Morgan Millar; Don Dillman

doi:10.29115/SP-2012-0011

A significant limitation of most data quality comparisons between Web and mail survey responses is that the individuals who choose to respond to one survey mode have different characteristics than those who select the alternative mode. As suggested by other papers in this issue of Survey Practice, such differences in, for example, Internet access, education, and income, may contribute to mode differences in item nonresponse.
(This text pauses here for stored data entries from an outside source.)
Computed values

Calculations on delta-cesium lead iodide with PBE (remark: doubtful: it includes the strain energy of another functional's geometry) yield an energy per atom referenced to the Pm-3m structure of -34.26 meV atom⁻¹.
Calculations on cubic perovskite calcium zirconate (started as Cmmm) with r²SCAN yield an energy per atom referenced to the Pm-3m structure of 0.00 meV atom⁻¹.
Calculations on cubic perovskite lead metastannate (started as Pmmm) with LDA (remark: doubtful: it includes the strain energy of another functional's geometry) yield an energy per atom referenced to the Pm-3m structure of 0.03 meV atom⁻¹.
With PBEsol, we obtain for tetragonal perovskite lead titanate an energy per atom referenced to the Pm-3m structure of -17.79 meV atom⁻¹.
Calculations on cubic lead hafnate (Pm-3m) (started as Pmmm) with SevenNet-0 (machine-learned potential) yield an energy per atom referenced to the Pm-3m structure of 0.00 meV atom⁻¹.
With MEAM (force field), we obtain for Pd3Fe (Fm-3m) an energy per atom referenced to the Pm-3m structure of 368.5 meV atom⁻¹.
Calculations on BaPbO3 (Imma) (started as Imma) with MACE-MPA-0 (machine-learned potential) yield an energy per atom referenced to the Pm-3m structure of -21.75 meV atom⁻¹.
Calculations on YAlO3 (yttrium orthoaluminate) (I4/mcm) with MACE-MPA-0 (machine-learned potential) yield an energy per atom referenced to the Pm-3m structure of -70.09 meV atom⁻¹.
With SCAN, we obtain for NaNbO3 (sodium niobate) (P4mm) (remark: doubtful: it includes the strain energy of another functional's geometry) an energy per atom referenced to the Pm-3m structure of -10.30 meV atom⁻¹.
With LDA, we obtain for CsPbF3 (I4/mcm) (remark: doubtful: it includes the strain energy of another functional's geometry) an energy per atom referenced to the Pm-3m structure of -12.26 meV atom⁻¹.
With r²SCAN, we obtain for orthorhombic strontium stannate (Pnma) (remark: doubtful: it includes the strain energy of another functional's geometry) an energy per atom referenced to the Pm-3m structure of -32.16 meV atom⁻¹.
Calculations on cubic perovskite barium zirconate (started as R3m) with PBE (remark: doubtful: it includes the strain energy of another functional's geometry) yield an energy per atom referenced to the Pm-3m structure of -0.03 meV atom⁻¹.
Calculations on orthorhombic barium titanate with rigid-ion Morse (force field) yield an energy per atom referenced to the Pm-3m structure of 0.00 meV atom⁻¹.
Calculations on In (indium) (R-3m) with r²SCAN (remark: doubtful: it includes the strain energy of another functional's geometry) yield an energy per atom referenced to the Pm-3m structure of -44.89 meV atom⁻¹.
With LDA, we obtain for PbZrO3 (lead zirconate) (P4mm) (remark: doubtful: it includes the strain energy of another functional's geometry) an energy per atom referenced to the Pm-3m structure of -27.46 meV atom⁻¹.
With PBEsol, we obtain for BiGaO3 (R3c) an energy per atom referenced to the Pm-3m structure of -155.1 meV atom⁻¹.
Calculations on BaGeO3 (P212121) with PBEsol yield an energy per atom referenced to the Pm-3m structure of -120.2 meV atom⁻¹.
With LDA, we obtain for SrZrO3 (strontium zirconate) (Imma) an energy per atom referenced to the Pm-3m structure of -58.84 meV atom⁻¹.
Calculations on CsPbCl3 (cesium lead chloride) (I4/mcm) with r²SCAN (remark: doubtful: it includes the strain energy of another functional's geometry) yield an energy per atom referenced to the Pm-3m structure of -7.70 meV atom⁻¹.
Calculations on CaSnO3 (calcium stannate) (R3m) with PBE+D3(BJ) (remark: doubtful: it includes the strain energy of another functional's geometry) yield an energy per atom referenced to the Pm-3m structure of -15.39 meV atom⁻¹.
With WC, we obtain for RbCdBr3 (rubidium cadmium bromide) (P63/mmc) (remark: doubtful: it includes the strain energy of another functional's geometry) an energy per atom referenced to the Pm-3m structure of -27.16 meV atom⁻¹.
With BLYP, we obtain for Ni3Fe (I4/mmm) (remark: doubtful: it includes the strain energy of another functional's geometry) an energy per atom referenced to the Pm-3m structure of 13.27 meV atom⁻¹.
With PBEsol, we obtain for SnZrO3 (Pm-3m) (started as Pmmm) an energy per atom referenced to the Pm-3m structure of 0.00 meV atom⁻¹.
With LDA, we obtain for body-centered cubic silicon (Im-3m) (remark: doubtful: it includes the strain energy of another functional's geometry) an energy per atom referenced to the Pm-3m structure of 158.6 meV atom⁻¹.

This makes it difficult to isolate how mode itself affects this aspect of survey quality.

The surveys of undergraduate students analyzed herein differ from general public surveys in this regard, inasmuch as all students in this fairly homogenous (for education and age) population have Internet access and are accessible by both postal mail and e-mail. Since college students are relatively highly Internet-literate and course work requires nearly daily use of the Internet, it is possible to randomly assign students to Web-only and mail-only treatment groups. In this paper, we determine if mail and Web item nonresponse rates are similar when randomly assigning individuals to a response mode. Additionally, we examine patterns of item nonresponse for different types of question formats.

Data and Methods

We examined results from two surveys of randomly selected undergraduate students at Washington State University (WSU). The surveys were conducted in the spring and fall of 2009, respectively. The first study focused on students’ general satisfaction with WSU and their educational experiences. The second study primarily asked about the effects of the economic downturn and university budget cuts. The spring questionnaire contained 36 numbered questions requesting as many as 100 responses (depending upon skips), and the fall questionnaire contained 33 numbered questions requesting up to 74 responses.
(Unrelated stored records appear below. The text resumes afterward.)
Calculated properties

monoclinic Li2PtP2 (P21/c) | r2SCAN | magnetization M 0.0 Bohr magnetons per atom
BaAg2S2 (I41/amd) | an optimally tuned hybrid with spin-orbit coupling | calculated bandgap energy 3.6 eV
orthorhombic Cd3SnSe5 (C222) | r²SCAN+rVV10 | crystallographic density D_x 5.46 g/cm³ | E_hull (compound itself excluded from the hull) 21 meV atom⁻¹ | cohesion energy 2.94 eV/atom
trigonal BaZn2P2 (P-3m1) | r2SCAN | average electron effective mass 0.45 m_e
AlTaO4 (P2/c), temperature: 300, grain: 20 | r2SCAN | LTC in the direction of easiest heat flow at 300 K from the phonon Boltzmann equation at the r2SCAN level 14.17 W m-1 K-1 | lowest directional κ_L at 300 K (r2SCAN, phonon BTE) 7.94 W m-1 K-1 | anisotropy factor κ_lat(max)/κ_lat(min) at T = 300 K from the BTE with the r2SCAN meta-GGA 1.79 | mean κ_lat at 300 K with no phonon–isotope scattering (r2SCAN phonon BTE) 11.48 W m-1 K-1 | average phonon linewidth-to-frequency ratio at 300 K from the Boltzmann transport equation with r2SCAN 1.3 % | r2SCAN BTE coherent share of κ_lat at 300 K 4 %
β-PdBi2 | PBE | calculated bandgap energy 0.0 eV; vs lab value: band gap = 0 eV (a metal, no gap)
tetragonal Li2Th3Sb2O4 (I4/mmm), temperature: 300 | Boltzmann equation in PET-MAD, on a structure that the potential relaxed and DFT didn't | relative coherence contribution to the lattice thermal conductivity at 300 K (BTE, machine-learned potential) 4 % | Γ_4ph/Γ_total of heat-carrying modes (300 K, BTE, ML potential) 6 % | phonon mean-free-path at a normalised accumulated thermal conductivity of 0.5 at 300 K (Peierls–Boltzmann equation, ML interatomic potential) 19.2 nm
MgRuB (Fddd) | r2SCAN | magnetization M 0.0 Bohr magnetons per atom
monoclinic Sr2GeS4 (P21/m) | r²SCAN+rVV10 | highest hole effective mass in any crystal direction 7.40 m_e | splitting between the top two valence bands at the VBM 0.36 eV | minimum energy separation to the next conduction band for states near the CBM 0.16 eV | minimum same-k energy spacing between the topmost valence band and the next near the valence band maximum 0.19 eV
hexagonal La2O2S (P-3m1) | r2SCAN | static dielectric constant κ 16
rhombohedral strontium tellurite (R3m) | HSE06 | calculated lowest direct bandgap 2.73 eV | crystallographic density D_x 4.63 g/cm³ | E_hull (compound itself excluded from the hull) 189 meV atom⁻¹; vs lab value: SrTeO3 (phase not stated): density = 4.82 g/cm³
tetragonal AgAu (P4/nmm) | PBEsol | resistivity of a square wire of width 8 nm at 300 K 10.3 micro-ohm cm
cubic AgIn2SbBr6 (Fm-3m) | r²SCAN+rVV10 | atomic volume 33 Å3/atom
cubic ScMgPdAl (F-43m) | r2SCAN | phonon-limited resistivity at 300 K along the most conductive direction (r2SCAN) 33.58 micro-ohm cm | resistivity anisotropy ρ_max/ρ_min (r2SCAN) 1 | phonon contribution to the resistivity at 77 K (Ziman formula, r2SCAN meta-GGA) 4.80 micro-ohm cm | temperature coefficient of resistivity (TCR) due to electron-phonon scattering at 300 K, calculated with r2SCAN 0.38 % per K | Drude relaxation time at 300 K (r2SCAN) 39.8 fs | r2SCAN plasma frequency 1.91 eV
monoclinic lanthanum orthotantalate | r²SCAN, of the electrons alone, at long wavelengths | refractive index n 2.174 | birefringence 0.051
tetragonal Zr3TiSb2 (P-4m2) | PBEsol | crystallographic density D_x 7.47 g/cm³ | density of states at the Fermi energy 0.56 per eV per atom
monoclinic ScTiTaO6 (P21/c) | r2SCAN | crystallographic density D_x 6.09 g/cm³ | E_hull (compound itself excluded from the hull) 8 meV atom⁻¹ | cohesion energy 7.17 eV/atom
monoclinic LaTiNbO6 (P21/c) | r2SCAN | magnetization M 0.0 Bohr magnetons per atom
beta-BiI (C2/m) | an optimally tuned hybrid (PBE-based) | tuned short-range exact-exchange mixing parameter 21.8 % | WF spread Ω for the orbital used to tune the hybrid 5.54 Å²
orthorhombic CsLuF4 (Cmcm) | r2SCAN | high-frequency dielectric constant 2.08 | frequency of the lowest-lying optic mode at the zone centre 9 1/cm | highest zone-centre phonon wavenumber with the longitudinal-optical (LO) correction 527 1/cm
Sr2ZnP2 (Pmmn) | r2SCAN | m*_DOS,e 0.54 m_e | lightest principal electron mass 0.15 m_e | heaviest principal electron mass 0.83 m_e | vertical energy gap from the conduction band edge to the next band up 0.72 eV | DOS effective mass m_d* for holes 0.70 m_e | effective hole mass m_h* along the direction of smallest mass 0.15 m_e
cubic lithium hexafluoroarsenate(V) (Fm-3m) | r2SCAN | high-frequency dielectric constant 1.87
cubic YbNiH3 (Pm-3m) | r2SCAN | crystallographic density D_x 9.20 g/cm³ | cohesion energy 3.28 eV/atom | density of states at the Fermi energy 0.43 per eV per atom
cubic Sc2IrIn (Fm-3m) | r2SCAN | crystallographic density D_x 8.64 g/cm³ | cohesion energy 5.12 eV/atom | density of states at the Fermi energy 0.485 per eV per atom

The paper and Web questionnaires were created using a unified mode design to standardize the visual appearance and reduce the potential for mode differences (Dillman, Smyth, and Christian 2009). Both studies used multiple experimental treatment groups to compare the effects of mode and implementation strategies on response rates (the experimental designs were detailed in Millar and Dillman 2011). Table 1 displays the response rates for each treatment, as well as the number of responses used in the following analyses from each treatment.
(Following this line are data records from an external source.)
Computed values

| Compound | Case | Theory | Remark | Result |
|---|---|---|---|---|
| clean Ru(0001) surface | reaction Ru(tmm)(CO)3 → Ru(tmm)(CO)2* + CO* (Ru(tmm)(CO)3 = tricarbonyl(trimethylenemethane)ruthenium) at a full inhibitor layer of 1-hexyne (bound by BuCCH → C6H9* + ½ H2; 6.3 per nm²), 1.57 nm² of surface per supercell | rev-vdW-DF2//r2SCAN+rVV10 | not checked against measurements; from a constrained structure, not a true saddle | transition-state energy referenced to the reactants at infinite separation 7.90 eV; activation energy Ea referenced to the adsorbed state 8.21 eV; change in transition-state energy due to the inhibitor (inhibited − uninhibited, most favorable site on each) 11.24 eV |
| bare (100) face of TiN | reaction [C5H8O2]H* + RuO4 → [C5H8O2]ORuO2(OH)* at a full inhibitor layer of pivalic acid (bound by tBuCOOH → C5H9O2* + ½ H2; 3.9 per nm²), 1.78 nm² of surface per supercell | rev-vdW-DF2//r2SCAN+rVV10 | not checked against measurements; an unconfirmed saddle; the reference layer relaxed to a lower form | transition-state energy referenced to the reactants at infinite separation 0.60 eV |
| amorphous Al2O3 surface with an OH density of 7.2 nm⁻² | reaction [C2H5S]* + MoCl5 → Cl* + [C2H5S]MoCl4 at a full inhibitor layer of ethanethiol (bound by EtSH + OH* → C2H5S* + H2O; 4.5 per nm²), 1.11 nm² of surface per supercell | r2SCAN+rVV10 | not checked against measurements; from a constrained structure, not a true saddle; one patch of a glass that a learned potential made; the slab has a lower form | transition-state energy referenced to the reactants at infinite separation -0.89 eV; activation energy Ea referenced to the adsorbed state 0.30 eV |
| hydroxylated monoclinic ZrO2(-111), with 4.5 bridging OH per nm² | reaction [C4H9O]* + Ru(tmm)(CO)3 → [C4H9O]Ru(tmm)(CO)2* + CO (Ru(tmm)(CO)3 = tricarbonyl(trimethylenemethane)ruthenium) at a full inhibitor layer of butanal (bound by butanal + H* → C4H9O*; 3.0 per nm²), less one molecule per cell,, 1.33 nm² cell | HSE06-D3(BJ)//r2SCAN+rVV10 | not checked against measurements; an unconfirmed saddle | transition-state energy referenced to the reactants at infinite separation 1.04 eV; activation energy Ea referenced to the adsorbed state 2.08 eV |
| amorphous HfO2 surface with an OH density of 6.7 nm⁻² | reaction O-H* + Hf(MeCp)2Me(OMe) → O-Hf(MeCp)2(OMe)* + CH4 (Hf(MeCp)2Me(OMe) = methoxo(methyl)bis(methylcyclopentadienyl)hafnium) at a full inhibitor layer of butylphosphonic acid (bound by BuPO3H2 + OH* → PC4H10O3* + H2O; 3.3 per nm²), 1.19 nm² of surface per supercell | rev-vdW-DF2//r2SCAN+rVV10 | not checked against measurements; a spectator ligand has slipped on or left its metal; an unconfirmed saddle; one patch of a glass that a learned potential made | transition-state energy referenced to the reactants at infinite separation 1.82 eV; activation energy Ea referenced to the adsorbed state 2.63 eV; change in transition-state energy due to the inhibitor (inhibited − uninhibited, most favorable site on each) 2.22 eV |
| amorphous SiO2 surface with an OH density of 4.1 nm⁻² | reaction O-H* + Ru(dmbd)(CO)3 → O-Ru(CO)3(dmbd·H)* (Ru(dmbd)(CO)3 = tricarbonyl(2,3-dimethylbutadiene)ruthenium) at a full inhibitor layer of butylphosphonic acid (bound by BuPO3H2 + OH* → PC4H10O3* + H2O; 3.4 per nm²), 1.45 nm² of surface per supercell | ωB97M-V//r2SCAN+rVV10 | not checked against measurements; from a constrained structure, not a true saddle; one patch of a glass that a learned potential made; the slab has a lower form | transition-state energy referenced to the reactants at infinite separation 4.38 eV; activation energy Ea referenced to the adsorbed state 5.21 eV |
| clean Mo(110) surface | reaction [C5H7O2]* + Mo(NMe2)4 → NMe2* + [C5H7O2]Mo(NMe2)3* (Mo(NMe2)4 = tetrakis(dimethylamido)molybdenum) at a full inhibitor layer of acetylacetone (enol) (bound by Hacac → C5H7O2* + ½ H2; 3.3 per nm²), less one molecule per cell,, 1.54 nm² of surface per supercell | r2SCAN+rVV10 | not checked against measurements; an unconfirmed saddle; the reference layer relaxed to a lower form | transition-state energy referenced to the reactants at infinite separation 2.20 eV; activation energy Ea referenced to the adsorbed state 3.12 eV |
| F/NH-terminated β-Si3N4(0001) (6.0 F/nm², 6.0 NH/nm²) | etch step (*N)2SiF2 + HF(g) → (*N)SiF3 + *NH (HF breaking the Si-N back bond; once the site has reacted with 1 HF; the site also has a dative bond to *NH2), simulation box with 1.50 nm² in-plane area | r2SCAN+rVV10 | this method missed its lab check on barriers | ΔE‡ measured from the separated reactants 0.51 eV |
| bare W(110) | reaction Hf(OiPr)4 → Hf(OiPr)3* + OiPr* (Hf(OiPr)4 = tetraisopropoxohafnium) at a full inhibitor layer of acetic acid (bound by AcOH → C2H3O2* + ½ H2; 7.4 per nm²), 1.48 nm² cell | optB88-vdW//r2SCAN+rVV10 | not checked against measurements; from a constrained structure, not a true saddle | transition-state energy referenced to the reactants at infinite separation 7.73 eV; activation energy Ea referenced to the adsorbed state 8.89 eV; change in transition-state energy due to the inhibitor (inhibited − uninhibited, most favorable site on each) 10.78 eV |
| Cu2O(100) with a bridging OH density of 5.6 nm⁻², as a model of the native oxide on Cu | reaction C4H9S* + H2 → BuSH + H* at a full inhibitor layer of butanethiol (bound by BuSH + OH* → C4H9S* + H2O; 5.6 per nm²), 1.43 nm² of surface per supercell | optB88-vdW//r2SCAN+rVV10 | r2SCAN+rVV10 missed its lab check on layers' densities and losses; a higher saddle may lie on the way | transition-state energy referenced to the reactants at infinite separation 1.80 eV; largest barrier from a minimum on the path itself 1.29 eV |
| amorphous TiO2 with 4.1 OH per nm² | reaction O-[C4H12NSi]* + Hf(NMe2)4 → O-Hf(NMe2)3* + [C4H12NSi]NMe2* (Hf(NMe2)4 = tetrakis(dimethylamido)hafnium) at a full inhibitor layer of bis(dimethylamino)dimethylsilane (bound by SiMe2(NMe2)2 + H* → SiC4H12N* + C2H7N; 2.0 per nm²), 1.46 nm² cell | r2SCAN+rVV10 | not checked against measurements; from a constrained structure, not a true saddle; one patch of a glass that a learned potential made; the true top may be higher | transition-state energy referenced to the reactants at infinite separation 0.11 eV; activation energy Ea referenced to the adsorbed state 0.98 eV |
| clean Cu(111) surface | reaction [C4H9S]* + MoCl5 → Cl* + [C4H9S]MoCl4 at a full inhibitor layer of butanethiol (bound by BuSH → C4H9S* + ½ H2; 6.1 per nm²), 1.48 nm² of surface per supercell | optB88-vdW//r2SCAN+rVV10 | not checked against measurements; a higher saddle may lie on the way; an inhibitor lifts off the surface, over an unknown barrier; from a constrained structure, not a true saddle; includes a rearrangement of the surface; the top may be a constrained point on the way into the layer | transition-state energy referenced to the reactants at infinite separation 1.26 eV |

Table 1 Unit Response Rates and Number of Cases Used in these Analyses, by Treatment Group for Each Study.^a

	Total unit response rate^c	Cases used in this study^d
Spring 2009 treatments (sample size)^b
Mail response (681)	53.2	351
Web response 1 (676)	50.2	281
Web response 2 (678)	64.5	387
Sum of web responses		668
Fall 2009 treatments (sample size)
Mail response (683)	43.9	299
Web response 1 (487)	42.5	194
Web response 2 (589)	38.2	209
Web response 3 (586)	21.2	115
Web response 4 (669)	20.5	126
Sum of web responses		644

^a Both surveys included additional treatments which offered a choice of mail or web response. These treatments are not used in this study because they did not randomly assign a response mode. Each survey included multiple web response treatment groups which varied in implementation strategies, such as mode of correspondence and inclusion of token cash incentives. This explains the variation in response rates across web treatments. When using similar implementation strategies, the mail and web treatments obtained similar response rates.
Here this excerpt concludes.